# Page extract:
◇ ◇ ◇
Sunday, July 9, 2017

Write like you don't care.

I can't tell you the number of people I've run into that have the tools to write a book and never get around to it. They have much too high expectations of their first efforts.

But at the same time, it's these high expectations that get some people to actually write a book. The financial rewards are usually so unrealistic it isn't worth talking about. That reality will hit you fast enough and if that's the only reason you're writing, then you might as well quit now.

It's the response by your family and friends that you have to overcome. Either they'll blow smoke, tell you what you want to hear, or they'll be honest.

It's enough to crush ambition. least what happened to me is that the urge to write returned, again and again, after each crushing. And I slowly got a little better. But at first, most writers aren't going to be at the level they hoped for.

So they write something and they think it's pretty good and they expose it and find out maybe it isn't that good, so they try again, and it falls short again but there is a bit of improvement, and then you do it again, and you've got the beginner mistakes out of the way but you find even bigger problems, never ends.

It's a constant negotiation with reality.

I'm always trying to write the "good" book. That sounds modest, but it isn't. It's the Holy Grail. It's something that very few writers ever actually manage. It's my own definition, I guess. A "good" book that is so good that people talk about it, pass it along to others, reread and savored.

Every time I start a new book there is a chance it will happen.

But I can't put that expectation on myself or nothing will get done. I do best when I just wing it, write whatever comes to me, enjoy the process, not care whether anyone else is going to like it.

It's a bit of a Catch-22, I suppose. I might be better served trying to figure out what might be commercially viable, then do a lot of planning to achieve that goal.

But...that book will never get written. Has never gotten written. A few times I've tried, and the result wasn't that good, frankly. It fell flat. Right idea, right approach, flat result.

Bad idea, bad approach, lively result.

Anyway, if I had any advice to beginning writers it would be to write like you don't care. Do it for your own amusement.

Of course, the old pros would probably look down at this approach. But for me, it's very liberating. And it doesn't keep me from trying to get better. I just give myself breathing room, and the chance to have fun, and to keep the sense of exploration alive.


Dave Cline said...

My project is coming together better than I expected. When I get it to the point of presentation I'll share it with you.

And its spark has sparked my own - or vice-versa... Hard to tell which way that works.

I still don't follow my rules (below). I want my narrative to be right -- the first time -- and not have to think I need to comeback to it because it's just so damn rough. I know I'll need to re-edit (many times), but actually /planning/ to come back? I'd rather take my time, re-read, edit in-situ.

At least with this project I "think" I'll have a better chance at having it seen by more than just three or four people. And that glimmer of hope, currently, is my driving force.

I have this growing list on my desktop:

Write with abandon. Write for fun. Write to explore.
The editor sucks. Kill the editor!

• Write a book I wish already existed!
• Am I passionate enough about my topic to spend a good deal of time with it?
• In what ways is my topic unique?
• What about my topic will attract readers to my story?
• Can I create strong, dynamic characters that will thrive in my topic?
• In what location and era will I set my characters in order to best unravel my story?


Writer's Wrules:

• Every time you write a "was" think: How else could I say this?
• For every quote, ask yourself: How did they say it?
◇ ◇ ◇
# Task goal:
According to the blog post on writing like you don't care, what kind of book is the writer always trying to write?
◇ ◇ ◇
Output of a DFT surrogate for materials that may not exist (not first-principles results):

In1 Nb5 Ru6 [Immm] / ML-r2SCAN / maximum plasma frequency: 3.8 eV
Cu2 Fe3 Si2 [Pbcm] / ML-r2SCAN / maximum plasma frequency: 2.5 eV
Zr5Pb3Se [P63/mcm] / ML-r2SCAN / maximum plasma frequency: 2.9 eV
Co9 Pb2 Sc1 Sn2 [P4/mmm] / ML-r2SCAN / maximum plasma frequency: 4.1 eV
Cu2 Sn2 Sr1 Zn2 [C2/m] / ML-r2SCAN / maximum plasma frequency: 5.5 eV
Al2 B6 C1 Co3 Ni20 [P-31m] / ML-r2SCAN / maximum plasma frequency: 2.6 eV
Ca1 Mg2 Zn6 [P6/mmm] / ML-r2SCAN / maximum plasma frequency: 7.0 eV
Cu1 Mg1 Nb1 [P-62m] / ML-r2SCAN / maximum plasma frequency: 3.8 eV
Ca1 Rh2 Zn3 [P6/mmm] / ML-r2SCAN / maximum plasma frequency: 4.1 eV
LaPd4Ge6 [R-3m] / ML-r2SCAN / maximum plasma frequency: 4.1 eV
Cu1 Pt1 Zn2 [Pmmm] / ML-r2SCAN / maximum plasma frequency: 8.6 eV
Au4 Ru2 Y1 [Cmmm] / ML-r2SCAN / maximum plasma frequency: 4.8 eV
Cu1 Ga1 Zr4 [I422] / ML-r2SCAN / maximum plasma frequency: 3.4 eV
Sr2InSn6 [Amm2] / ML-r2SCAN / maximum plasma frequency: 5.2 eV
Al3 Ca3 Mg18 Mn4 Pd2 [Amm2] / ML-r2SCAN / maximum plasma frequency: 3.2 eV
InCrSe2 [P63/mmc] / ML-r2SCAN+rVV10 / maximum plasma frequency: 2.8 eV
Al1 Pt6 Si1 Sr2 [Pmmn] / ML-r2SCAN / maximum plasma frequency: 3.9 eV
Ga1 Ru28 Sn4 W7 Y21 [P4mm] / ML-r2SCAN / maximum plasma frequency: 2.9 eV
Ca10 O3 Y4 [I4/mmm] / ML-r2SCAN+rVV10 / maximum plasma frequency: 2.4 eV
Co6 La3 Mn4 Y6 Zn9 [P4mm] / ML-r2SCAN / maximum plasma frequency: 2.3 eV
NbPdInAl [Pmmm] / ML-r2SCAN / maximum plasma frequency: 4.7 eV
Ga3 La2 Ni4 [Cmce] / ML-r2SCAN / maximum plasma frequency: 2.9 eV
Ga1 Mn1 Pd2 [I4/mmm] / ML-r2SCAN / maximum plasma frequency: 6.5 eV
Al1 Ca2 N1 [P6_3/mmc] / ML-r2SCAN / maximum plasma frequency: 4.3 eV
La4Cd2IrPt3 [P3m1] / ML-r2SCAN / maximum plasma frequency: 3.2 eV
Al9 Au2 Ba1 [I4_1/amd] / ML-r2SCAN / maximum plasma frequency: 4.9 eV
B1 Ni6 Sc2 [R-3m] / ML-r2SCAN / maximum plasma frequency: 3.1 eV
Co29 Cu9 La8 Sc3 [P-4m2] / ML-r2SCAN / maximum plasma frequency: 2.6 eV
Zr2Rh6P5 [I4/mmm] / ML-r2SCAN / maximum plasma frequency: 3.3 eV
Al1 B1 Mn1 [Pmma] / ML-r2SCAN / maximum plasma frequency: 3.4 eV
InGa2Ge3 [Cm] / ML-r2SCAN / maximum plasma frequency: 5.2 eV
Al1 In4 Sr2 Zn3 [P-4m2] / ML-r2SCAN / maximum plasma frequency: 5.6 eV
◇ ◇ ◇
# Answer to the exercise:
A "good" book, one that is so good that people talk about it, pass it along to others and reread it.